_EXERCISE DETAILS:_
Using the data engineering interview handbook below, answer these short questions.
(a) Which chapter is listed for the behavioral round?
(b) In the 8 week build, from which week is a weekly mock added?
(c) Which topic comes last in the order of the SQL lessons?

_SOURCE PASSAGE:_
━━━

Data Engineering Interview Handbook

Free, structured prep for data engineering interviews. Chapters by round, worked examples, runnable problems.

Chapters · Study plans · Companion repos · Live sandboxes

Most "interview prep" material was written for software engineers, data scientists, or analysts. This handbook is calibrated for data engineers. Each chapter covers one round of a real DE loop with the specific patterns interviewers test, plus a practice set you can run in a browser at datadriven.io.

If you have a loop coming up soon, jump to the study plans. If you want to drill a specific topic, pick a chapter.

Chapters

Round	Chapter
SQL screen	1. SQL
Coding	2. Python
Modeling	3. Data modeling and schema design
System design	4. Pipeline architecture
System design	5. The eight beat framework
Behavioral	6. Behavioral
Pre-onsite	7. Company guides

Study plans

Timeline	Use when	Outline
4 week sprint	Onsite next month	Week 1 SQL, week 2 Python, week 3 modeling, week 4 design and behavioral
8 week build	Two months out	Run the sprint twice. First pass for breadth, second for the patterns you missed. Add a weekly mock from week 5.
12 week ramp	Switching from analytics or SWE	Weeks 1 to 4 on foundation lessons. Weeks 5 to 8 on modeling and pipelines. Weeks 9 to 12 on company prep.

Printable 12 week version: datadriven.io/data-engineering-study-plan.

1. SQL

DE SQL is not analyst SQL. Bar:

Write a window function from memory.
Reason about query plans, partitioning, and join strategy.
Find the bug in someone else's query.
Recognize when a SQL question is secretly a data quality question.

Lessons in order: joins, aggregating, window functions, filtering, dates, optimization.

━━━

_SUPPLIED ENTRIES:_

Relaxed structures: R-3m PdCoO2(01-12) on R-3m Pt3Te4(0001)

6 cells of PdCoO2(01-12) on 8 of Pt3Te4(0001), with [20-2-1] along [10-10]; the film is strained by +4.6% and +2.1% in the plane and −2.5% along its normal. The learned potential PET-MAD placed the film on the substrate, for up to three pairs of terminations. DFT then relaxed up to 6 Å on each side of the interface, with the rest of the substrate held and the rest of the film rigid, and the same atoms of each slab alone.

The interface (30 Co, 60 O, 30 Pd, 24 Pt and 32 Te atoms), relaxed in r2SCAN+rVV10:
176
Lattice="0 6.923 0 -15.9879 0 0 0 0 34.56" pbc="T T F"
Te -12.002 2.303 6.542
Te -8.005 2.303 6.542
Te -4.008 2.303 6.542
Te -0.011 2.303 6.542
Te -14.001 5.765 6.542
Te -10.004 5.765 6.542
Te -6.007 5.765 6.542
Te -2.01 5.765 6.542
Pt -14.001 1.148 7.946
Pt -10.004 1.148 7.946
Pt -6.007 1.148 7.946
Pt -2.01 1.148 7.946
Pt -12.002 4.609 7.946
Pt -8.005 4.609 7.946
Pt -4.008 4.609 7.946
Pt -0.011 4.609 7.946
Te -14.001 3.458 9.332
Te -10.004 3.458 9.332
Te -6.007 3.458 9.332
Te -2.01 3.458 9.332
Te -12.002 6.92 9.332
Te -8.005 6.92 9.332
Te -4.008 6.92 9.332
Te -0.011 6.92 9.332
Te -3.954 2.247 12.032
Te -7.984 2.336 12.023
Te -0.059 2.276 12.007
Te -6.008 5.716 12.003
Te -10.052 5.817 12.003
Te -12.021 2.287 12.079
Te -14.079 5.721 12.079
Te -2.027 5.709 12.087
Pt -6.001 1.097 13.193
Pt -12.001 4.625 13.249
Pt -8.054 4.654 13.202
Pt -14.067 1.14 13.256
Pt -1.993 1.095 13.318
Pt -9.972 1.2 13.269
Pt -4.036 4.547 13.274
Pt -0.063 4.518 13.341
Pt -12.007 0.069 14.648
Pt -6.113 3.421 14.61
Pt -7.967 0.039 14.717
Pt -13.934 3.469 14.735
Pt -4.056 6.886 14.706
Pt -9.997 3.528 14.757
Pt -0.004 6.819 14.809
Pt -2.108 3.398 14.876
Te -15.974 2.274 15.763
Te -4.254 2.234 15.913
Te -5.996 5.644 15.907
Te -10.014 5.925 15.852
Te -11.975 2.281 16.003
Te -13.835 5.755 15.967
Te -2.089 5.776 15.969
Te -8.045 2.35 16.069
O -5.77 0.171 18.041
O -11.139 4.679 18.041
O -3.019 1.271 18.09
O -0.414 2.417 18.124
O -13.816 3.559 18.111
O -8.38 5.879 18.079
Co -4.838 1.752 18.427
Co -10.203 6.284 18.424
Co -7.546 0.596 18.485
Pd -12.952 1.794 18.505
Pd -10.281 2.931 18.503
Co -2.208 2.875 18.521
Pd -7.576 4.111 18.512
Co -12.917 5.176 18.456
Pd -4.933 5.309 18.493
Pd -2.222 6.412 18.538
Pd -15.569 0.624 18.566
Co -15.527 4.02 18.567
O -12.043 6.859 18.849
O -9.385 1.085 18.873
O -6.677 2.288 18.891
O -4.024 3.443 18.884
O -1.371 4.569 18.918
O -14.717 5.717 18.941
O -7.4 0.238 20.296
O -4.742 1.393 20.297
O -2.078 2.545 20.322
O -12.726 4.841 20.306
O -10.075 5.997 20.297
O -15.401 3.692 20.357
Co -9.218 0.726 20.726
Co -6.539 1.895 20.73
Co -3.888 3.048 20.737
Co -11.871 6.497 20.72
Pd -1.233 0.732 20.784
Pd -14.525 1.879 20.776
Pd -11.87 3.045 20.772
Pd -9.219 4.192 20.756
Co -1.223 4.197 20.763
Co -14.534 5.346 20.765
Pd -6.55 5.358 20.76
Pd -3.889 6.51 20.763
O -13.677 0.076 21.199
O -11.02 1.232 21.195
O -8.358 2.389 21.193
O -5.69 3.55 21.199
O -3.029 4.702 21.202
O -0.364 5.85 21.21
O -9.041 0.34 22.572
O -6.378 1.494 22.574
O -3.713 2.647 22.575
O -1.051 3.801 22.59
O -14.368 4.954 22.593
O -11.705 6.109 22.568
Co -10.85 0.841 23.032
Pd -2.855 0.843 23.031
Co -8.185 1.995 23.032
Pd -0.19 1.997 23.031
Co -5.52 3.148 23.032
Pd -13.514 3.151 23.031
Pd -10.849 4.304 23.031
Co -2.856 4.302 23.032
Pd -8.184 5.458 23.031
Co -0.191 5.456 23.032
Co -13.514 6.61 23.032
Pd -5.52 6.612 23.031
O -15.319 0.183 23.497
O -12.655 1.337 23.497
O -9.99 2.49 23.497
O -7.325 3.644 23.497
O -4.661 4.798 23.497
O -1.996 5.952 23.497
O -10.677 0.445 24.865
O -8.013 1.599 24.865
O -5.348 2.752 24.865
O -2.683 3.906 24.865
O -0.019 5.06 24.865
O -13.342 6.214 24.865
Co -12.486 0.943 25.334
Pd -4.49 0.948 25.29
Co -9.821 2.097 25.334
Pd -1.825 2.101 25.29
Pd -15.149 3.255 25.29
Co -7.156 3.25 25.334
Pd -12.484 4.409 25.29
Co -4.492 4.404 25.334
Pd -9.819 5.563 25.29
Co -1.827 5.558 25.334
Co -15.15 6.712 25.334
Pd -7.155 6.717 25.29
O -0.97 0.291 25.757
O -14.293 1.445 25.757
O -11.628 2.599 25.757
O -8.964 3.752 25.757
O -6.299 4.906 25.757
O -3.635 6.06 25.757
O -12.332 0.592 27.215
O -9.667 1.746 27.215
O -7.002 2.9 27.215
O -4.338 4.053 27.215
O -1.673 5.207 27.215
O -14.996 6.361 27.215
Pd -6.109 1.029 27.526
Pd -3.444 2.183 27.526
Pd -0.78 3.337 27.526
Pd -14.103 4.491 27.526
Pd -11.438 5.644 27.526
Pd -8.774 6.798 27.526
Co -0.857 0.022 27.558
Co -14.18 1.176 27.558
Co -11.515 2.329 27.558
Co -8.851 3.483 27.558
Co -6.186 4.637 27.558
Co -3.521 5.791 27.558
O -2.624 0.435 28.009
O -15.947 1.588 28.009
O -13.283 2.742 28.009
O -10.618 3.896 28.009
O -7.954 5.05 28.009
O -5.289 6.204 28.009

The strained slab of R-3m PdCoO2(01-12) alone (30 Co, 60 O and 30 Pd atoms), relaxed in r2SCAN+rVV10:
120
Lattice="0 6.923 0 -15.9879 0 0 0 0 23.04" pbc="T T F"
O -5.784 0.118 6.548
O -3.119 1.272 6.548
O -0.454 2.426 6.548
O -13.777 3.58 6.547
O -11.113 4.734 6.548
O -8.448 5.887 6.547
Co -7.552 0.534 7.003
Pd -15.621 0.679 7.034
Co -4.888 1.688 7.003
Pd -12.957 1.832 7.034
Co -2.223 2.841 7.003
Pd -10.292 2.987 7.034
Co -15.546 3.995 7.003
Pd -7.628 4.14 7.034
Co -12.882 5.149 7.003
Pd -4.963 5.294 7.034
Co -10.217 6.303 7.003
Pd -2.298 6.448 7.034
O -9.397 1.118 7.365
O -6.732 2.271 7.365
O -4.067 3.425 7.365
O -1.403 4.579 7.365
O -14.726 5.733 7.365
O -12.062 6.886 7.365
O -7.433 0.255 8.805
O -4.769 1.409 8.805
O -2.104 2.563 8.805
O -15.427 3.717 8.805
O -12.762 4.87 8.805
O -10.098 6.024 8.805
Co -9.243 0.761 9.223
Co -6.578 1.915 9.224
Co -3.913 3.068 9.224
Co -1.249 4.222 9.224
Co -14.572 5.376 9.224
Co -11.907 6.53 9.223
Pd -1.249 0.758 9.265
Pd -14.573 1.912 9.265
Pd -11.908 3.066 9.265
Pd -9.243 4.22 9.265
Pd -6.579 5.374 9.265
Pd -3.914 6.527 9.265
O -13.715 0.108 9.687
O -11.051 1.262 9.687
O -8.386 2.416 9.687
O -5.721 3.57 9.687
O -3.057 4.723 9.687
O -0.392 5.877 9.687
O -9.074 0.369 11.066
O -6.41 1.523 11.066
O -3.745 2.677 11.067
O -1.08 3.831 11.066
O -14.403 4.985 11.067
O -11.739 6.138 11.066
Co -10.882 0.87 11.522
Pd -2.887 0.872 11.521
Co -8.217 2.024 11.522
Pd -0.223 2.026 11.521
Pd -13.546 3.18 11.521
Co -5.553 3.178 11.522
Pd -10.881 4.334 11.521
Co -2.888 4.332 11.522
Pd -8.217 5.487 11.521
Co -0.223 5.485 11.522
Co -13.546 6.639 11.522
Pd -5.552 6.641 11.521
O -15.352 0.212 11.987
O -12.687 1.366 11.987
O -10.022 2.52 11.987
O -7.358 3.674 11.987
O -4.693 4.827 11.987
O -2.028 5.981 11.987
O -10.71 0.474 13.355
O -8.045 1.628 13.355
O -5.38 2.782 13.355
O -2.716 3.935 13.355
O -0.051 5.089 13.355
O -13.374 6.243 13.355
Co -12.518 0.972 13.824
Pd -4.523 0.977 13.779
Co -9.854 2.126 13.824
Pd -1.858 2.131 13.779
Pd -15.181 3.284 13.779
Co -7.189 3.28 13.824
Pd -12.517 4.438 13.779
Co -4.524 4.434 13.824
Pd -9.852 5.592 13.779
Co -1.859 5.587 13.824
Co -15.183 6.741 13.824
Pd -7.187 6.746 13.779
O -1.002 0.32 14.247
O -14.326 1.474 14.247
O -11.661 2.628 14.247
O -8.996 3.782 14.247
O -6.332 4.936 14.247
O -3.667 6.089 14.247
O -12.364 0.621 15.705
O -9.7 1.775 15.705
O -7.035 2.929 15.705
O -4.37 4.083 15.705
O -1.706 5.237 15.705
O -15.029 6.391 15.705
Co -0.889 0.051 16.048
Pd -6.141 1.058 16.016
Co -14.212 1.205 16.048
Pd -3.477 2.212 16.016
Co -11.548 2.359 16.048
Pd -0.812 3.366 16.016
Co -8.883 3.513 16.048
Pd -14.135 4.52 16.016
Co -6.218 4.666 16.048
Pd -11.471 5.674 16.016
Co -3.554 5.82 16.048
Pd -8.806 6.828 16.016
O -2.657 0.464 16.499
O -15.98 1.618 16.499
O -13.315 2.771 16.499
O -10.651 3.925 16.499
O -7.986 5.079 16.499
O -5.321 6.233 16.499

The interface (30 Co, 60 O, 30 Pd, 24 Pt and 32 Te atoms), relaxed in r2SCAN+rVV10:
176
Lattice="0 6.923 0 -15.9879 0 0 0 0 34.56" pbc="T T F"
Te -15.986 2.305 6.57
Te -11.989 2.305 6.57
Te -7.992 2.305 6.57
Te -3.995 2.305 6.57
Te -13.988 5.767 6.57
Te -9.991 5.767 6.57
Te -5.994 5.767 6.57
Te -1.997 5.767 6.57
Pt -13.987 1.151 7.774
Pt -9.99 1.151 7.774
Pt -5.993 1.151 7.774
Pt -1.996 1.151 7.774
Pt -15.986 4.613 7.774
Pt -11.989 4.613 7.774
Pt -7.992 4.613 7.774
Pt -3.995 4.613 7.774
Pt -13.986 3.46 9.246
Pt -9.989 3.46 9.246
Pt -5.992 3.46 9.246
Pt -1.995 3.46 9.246
Pt -15.984 6.922 9.246
Pt -11.987 6.922 9.246
Pt -7.99 6.922 9.246
Pt -3.993 6.922 9.246
Te -15.983 2.308 10.476
Te -11.986 2.308 10.476
Te -7.989 2.308 10.476
Te -3.992 2.308 10.476
Te -13.985 5.77 10.476
Te -9.988 5.77 10.476
Te -5.991 5.77 10.476
Te -1.994 5.77 10.476
Te -3.941 4.586 13.049
Te -14.009 1.074 13.148
Te -9.939 1.063 13.106
Te -2.008 1.081 13.1
Te -6.015 1.168 13.101
Te -12.011 4.462 13.096
Te -8.009 4.593 13.102
Te -15.941 4.533 13.18
Pt -5.952 3.462 14.438
Pt -11.967 6.811 14.411
Pt -9.968 3.377 14.49
Pt -1.998 3.388 14.475
Pt -4.026 6.891 14.461
Pt -0.028 6.853 14.549
Pt -13.967 3.36 14.601
Pt -7.975 6.904 14.557
Te -7.91 2.384 15.829
Te -2.156 5.632 15.827
Te -11.85 2.062 15.886
Te -3.975 2.255 15.948
Te -10.035 5.632 15.926
Te -5.954 5.737 15.858
Te -13.929 5.77 15.86
Te -0.062 2.245 15.988
O -6.436 1.005 18.026
O -3.732 6.79 18.03
O -9.092 2.15 18.067
O -11.754 3.392 18.102
O -14.396 4.429 18.11
O -0.969 5.624 18.073
Co -10.885 1.734 18.438
Co -2.82 5.2 18.413
Co -5.527 6.31 18.406
Pd -0.189 0.488 18.524
Co -8.185 0.568 18.506
Pd -2.893 1.624 18.464
Pd -5.565 2.765 18.463
Co -13.506 2.882 18.527
Pd -8.231 3.934 18.48
Co -0.167 3.991 18.5
Pd -10.879 5.136 18.506
Pd -13.573 6.232 18.509
O -2.002 3.478 18.843
O -4.66 4.625 18.833
O -10.023 0.043 18.878
O -12.684 1.172 18.883
O -15.314 2.309 18.933
O -7.353 5.777 18.861
O -8.034 0.887 20.295
O -10.698 2.05 20.289
O -13.363 3.199 20.324
O -0.043 4.349 20.306
O -2.711 5.5 20.269
O -5.368 6.657 20.257
Co -9.845 0.4 20.723
Pd -1.863 0.389 20.73
Co -12.503 1.544 20.729
Pd -4.515 1.53 20.742
Pd -7.17 2.699 20.731
Co -1.856 3.849 20.709
Pd -9.844 3.854 20.75
Co -4.51 5.001 20.693
Co -7.172 6.153 20.712
Co -15.172 2.694 20.75
Pd -12.492 5.013 20.751
Pd -15.172 6.155 20.765
O -14.312 1.039 21.189
O -0.997 2.192 21.178
O -3.658 3.344 21.173
O -6.317 4.502 21.171
O -8.985 5.659 21.178
O -11.645 6.818 21.178
O -4.342 5.397 22.543
O -9.67 0.783 22.56
O -12.333 1.937 22.564
O -15.002 3.091 22.576
O -1.68 4.243 22.551
O -7.004 6.551 22.552
Co -11.479 0.281 23.011
Pd -3.484 0.279 23.01
Co -14.143 1.435 23.011
Pd -6.149 1.433 23.01
Pd -8.813 2.587 23.01
Co -0.82 2.589 23.011
Pd -11.478 3.741 23.01
Co -3.485 3.743 23.011
Pd -14.143 4.894 23.01
Co -6.149 4.897 23.011
Pd -0.819 6.048 23.01
Co -8.814 6.05 23.011
O -15.948 0.939 23.476
O -2.625 2.093 23.476
O -5.29 3.247 23.476
O -7.954 4.401 23.476
O -10.619 5.555 23.476
O -13.284 6.708 23.476
O -11.306 0.677 24.843
O -13.971 1.831 24.843
O -0.648 2.985 24.843
O -3.312 4.139 24.843
O -5.977 5.293 24.843
O -8.642 6.447 24.843
Co -13.115 0.179 25.313
Pd -5.119 0.174 25.268
Co -15.779 1.333 25.313
Pd -7.784 1.328 25.268
Pd -10.449 2.482 25.268
Co -2.456 2.487 25.313
Pd -13.113 3.636 25.268
Co -5.121 3.641 25.313
Pd -15.778 4.79 25.268
Co -7.785 4.795 25.313
Co -10.45 5.949 25.313
Pd -2.454 5.944 25.268
O -1.599 0.831 25.735
O -4.263 1.985 25.735
O -6.928 3.139 25.735
O -9.593 4.293 25.735
O -12.257 5.447 25.735
O -14.922 6.6 25.735
O -12.961 0.53 27.194
O -15.625 1.684 27.194
O -2.302 2.838 27.194
O -4.967 3.991 27.194
O -7.631 5.145 27.194
O -10.296 6.299 27.194
Pd -6.738 0.093 27.505
Co -1.486 1.1 27.537
Pd -9.403 1.247 27.505
Co -4.15 2.254 27.537
Pd -12.067 2.401 27.505
Co -6.815 3.408 27.537
Pd -14.732 3.554 27.505
Co -9.48 4.562 27.537
Pd -1.409 4.708 27.505
Co -12.144 5.716 27.537
Pd -4.073 5.862 27.505
Co -14.809 6.869 27.537
O -3.253 0.688 27.988
O -5.918 1.841 27.988
O -8.583 2.995 27.988
O -11.247 4.149 27.988
O -13.912 5.303 27.988
O -0.589 6.457 27.988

━━━

_RESULT:_
(a) The chapter listed for the behavioral round is "6. Behavioral".
(b) A weekly mock is added from week 5.
(c) Optimization comes last in the order of the SQL lessons.